Here are a few interesting features on a tape measure which you might find useful:

End hook

The end hook is a clever piece of engineering.  It is supposed to be loose; hopefully you haven’t thrown your tape measure out because you thought it was broken.  The end is designed to move so that when taking an internal measurement, such as wall to wall, the end hook moves to account for the thickness of the end hook.  Clever stuff.

The end hook also has a few other features.  There’s a slot, which is for hooking onto nails or screws.  The hook end is sometimes serrated which can be used as a scriber to mark dimensions and some have a magnet in the end, like the one shown in the blog picture.

Measuring internal dimensions

Most tape measure bodies have a length measurement stamped on the side.  This is so that you can take an internal measurement and butt the tape measure up against a wall.  This measurement if then added to the reading from the tape measure just in front of the body gives a more accurate measurement than bending the tape measure into a corner.

Tape Width

If you want to measure longer lengths, size matters.  The wider the tape measure the longer you can extend the tape before it snaps out or you need the help of a friend.

The saying ‘Measure twice cut once’ is passed around quite frequently, however irrelevant if your measurement was wrong in the first place. Accurate measurements require your tape measure to be calibrated, even more so if one person is measuring and one person is cutting using a different tape measure.  Calibration can be easily achieved and can save you money.  Following these easy steps.

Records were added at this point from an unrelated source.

DFT results

Task: estimate the HSE06 result for the FeIr2Rh (110) surface [Pmm2, orthorhombic] (4.3 Å thick film) (remark: not the ground state).
Answer: density of states within about 0.2 eV of the Fermi level 0.563 states/eV per atom, spin polarisation near the Fermi level -6.44 % and largest spin moment on one atom 3.614 μB

Task: estimate the vdW-DF2 result for tetragonal rutile vanadium dioxide.
Answer: density of states within about 0.2 eV of the Fermi level 0.497 states/eV per atom, spin polarisation near the Fermi level 99.30 % and largest spin moment on one atom 1.043 μB

Q: What does HSE06 give for a film with its surfaces parallel to the (100) planes of MgY4In3 (slab thickness ca. 10 Å, Miller indices {110} in the underlying cubic lattice, Hg substitution at the outermost In positions)?
A: The density of states within about 0.2 eV of the Fermi level is 0.636 states/eV per atom.

Q: What does r2SCAN give for a film with its surfaces parallel to the (001) planes of ZrPdIn2 (~10 Å thick, indexed on the ordered crystal's axes, outermost In replaced by Ga)?
A: The density of states within about 0.2 eV of the Fermi level is 0.596 states/eV per atom.

Q: What does PBEsol give for the NiSn2 (010) surface [Pnma, orthorhombic] (6.0 Å thick film) (remark: doubtful)?
A: The density of states within about 0.2 eV of the Fermi level is 0.709 states/eV per atom.

Task: estimate the PBEsol result for the TiAu2Al (110) surface [P4/mmm, tetragonal] (8.6 Å thick film) (remark: doubtful).
Answer: density of states within about 0.2 eV of the Fermi level 0.653 states/eV per atom and spin polarisation near the Fermi level 21.59 %

Q: What does r2SCAN give for RhCoZnSn [F-43m, cubic]?
A: The density of states within about 0.2 eV of the Fermi level is 0.422 states/eV per atom, the mean Fermi velocity is 6.531 10⁵ m/s, the spin polarisation near the Fermi level is 5.60 % and the largest spin moment on one atom is 1.215 μB.

Q: What does LDA give for the LaAg3Al (100) surface [I4mm, tetragonal] (6.4 Å thick film) (remark: doubtful)?
A: The density of states within about 0.2 eV of the Fermi level is 0.724 states/eV per atom.

Task: estimate the BEEF-vdW result for the (11-20) surface of HfTi3Bi2P2 [P3m1] (5.5 Å film) (remark: doubtful).
Answer: density of states within about 0.2 eV of the Fermi level 0.426 states/eV per atom

Task: estimate the MVS result for the (010) surface of Au3Sb2 [Pbam] (12.6 Å film) (remark: doubtful).
Answer: density of states within about 0.2 eV of the Fermi level 0.341 states/eV per atom

Task: estimate the rev-vdW-DF2 result for the Nb4Sn3 (101) surface [I4/mmm, tetragonal] (10.6 Å thick film).
Answer: density of states within about 0.2 eV of the Fermi level 0.757 states/eV per atom

Task: estimate the PBEsol result for the Y6AsSb5 (010) surface [C2/m, monoclinic] (6.4 Å thick film).
Answer: density of states within about 0.2 eV of the Fermi level 0.555 states/eV per atom

Task: estimate the r2SCAN+D3(BJ) result for Li2ZnSi [P6_3/mmc, hexagonal].
Answer: density of states within about 0.2 eV of the Fermi level 0.082 states/eV per atom

Task: estimate the HSE06 result for the (110) surface of La3InGe [Fmmm] (8.7 Å film).
Answer: density of states within about 0.2 eV of the Fermi level 0.761 states/eV per atom

Q: What does PBEsol+SOC give for the MnAl4 (110) surface [I4/m, tetragonal] (4.4 Å thick film)?
A: The density of states within about 0.2 eV of the Fermi level is 0.507 states/eV per atom, the largest spin moment on one atom is 2.230 μB and the largest orbital moment on one atom, in size is 0.020 μB.

Q: What does HISS give for MgLaCu2Ga2 [P-3m1, trigonal]?
A: The density of states within about 0.2 eV of the Fermi level is 0.449 states/eV per atom.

  1. Mark a line on a piece of scrap wood at a distance of your choosing using a steel rule. Make sure the wood is thicker than the depth of the end hook.
  2. Measure the distance of your line from the edge of your wood using your tape measure. If correct then no worries.
  3. If incorrect then the end hook can be tweaked slightly using pliers. Careful not to bend too much. Check dimension again.  If correct move onto step 4 otherwise repeat.
  4. Place marked timber against a wall and push tape measure end against the wall, check measurement. Repeat adjustment if required until both external and internal measurements match.